On Tue, 27 May 2003, Maciej W. Rozycki wrote:
> On Tue, 27 May 2003, Geert Uytterhoeven wrote:
> > > Hmm, as I've understood that's a 2.4-only problem as 2.5 has it solved
> > > differently. And I do think the translation really belong to the drivers
> > > that use it -- why can't it be included with the USB keyboard driver or as
> > > a library file? Why an unrelated driver has to be cluttered?
> >
> > It's not really used by a driver, but by the input subsystem itself. You
> > could
> > add the translation to drivers/char/keyboard.c, but then it will break if
> > you
> > use both the input subsystem (e.g. USB keyboard) and some other non-PS/2
> > keyboard driver.
>
> I don't understand -- the scancode mapping is specific to a keyboard
> type. Both PC/AT and USB keyboards may use the same scancodes by chance,
> but others have different ones. So how can the input subsystem need a
> PC/AT specific mapping? Adding the table to drivers/char/keyboard.c
> certainly makes no sense as the file is meant to be generic.
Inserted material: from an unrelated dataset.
A fitted model's guesses (not first-principles results):

According to ML-r²SCAN+rVV10, C12K18BrTa4O3Sb [P-1] has a predicted E_gap of 1.34 eV. At the ML-r²SCAN with HSE06's shift level, amorphous K0.27Te0.15S0.58 (remark: a learned potential made the glass; this method failed a lab check) shows a predicted E_Tauc of 1.76 eV. According to ML-r²SCAN+U+rVV10, monoclinic Cs2CrVBr6 [C2/m] has a formation energy from the elements of -1.53 eV atom⁻¹. According to ML-DFT-r2SCAN, trigonal La4Y2Mn2Al2Si5Ge [P3m1] has a bulk modulus of 75 GPa. According to ML-DFT-r2SCAN, a LaSi/a-Al2O3 stack, interfacial oxygen 4.5 nm⁻² (remark: a learned potential made the glass; this method failed a lab check) has an effective work function of 3.33 eV. According to ML-DFT-r2SCAN, rhombohedral Sc4Cu2AgNb [R-3m] has a plasma frequency ω_p of 3.56 eV. According to ML-DFT-r2SCAN, cubic Rh6Al2B [Fm-3m] has a plasma frequency ω_p of 4.97 eV. At the ML-r²SCAN with HSE06 band edges level, La on Sr's site in Sr3WN4 [Pmn21] (remark: further charges may be stable) shows a (0/+) thermodynamic transition level above the valence band edge of 2.86 eV. According to ML-r²SCAN with HSE06 band edges, PtSn2 in contact with AlGaSb2(001) (remark: this method failed a lab check) has a barrier height Φ_Bn of 0.50 eV. According to ML-DFT-r2SCAN, cubic MnCoPtAl (100) [F-43m] has a WF of 4.25 eV. At the ML-DFT-HSE06 level, amorphous Sb46Si16Te38 (remark: a learned potential made the glass) shows a predicted electronic band gap ignoring tail states of 1.28 eV. At the ML-r²SCAN+rVV10 with HSE06 band edges level, Ag(001) on BaO-ended BaZrO3(001) (cubic perovskite structure) shows a barrier height Φ_Bn of 2.17 eV.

Scancode mapping is indeed specific to the keyboard type.
However, the input subsystem converts Linux input keycodes (cfr.
<linux/input.h>) to PC/AT scancodes, and feeds them to handle_scancode() in
drivers/char/keyboard.c. handle_scancode() calls kbd_translate() to translate
scancodes to keycodes, which is keyboard driver specific.
Since the input subsystem feeds PC/AT scancodes to handle_scancode(),
kbd_translate() needs to know about PC/AT scancodes. For the PS/2 keyboard
driver this is OK, for the dummy keyboard driver this is OK after my patch, but
for any other keyboard driver this will not work.
Gr{oetje,eeting}s,
Geert
--
Geert Uytterhoeven -- There's lots of Linux beyond ia32 -- geert@linux-m68k.org
In personal conversations with technical people, I call myself a hacker. But
when I'm talking to journalists I just say "programmer" or something like that.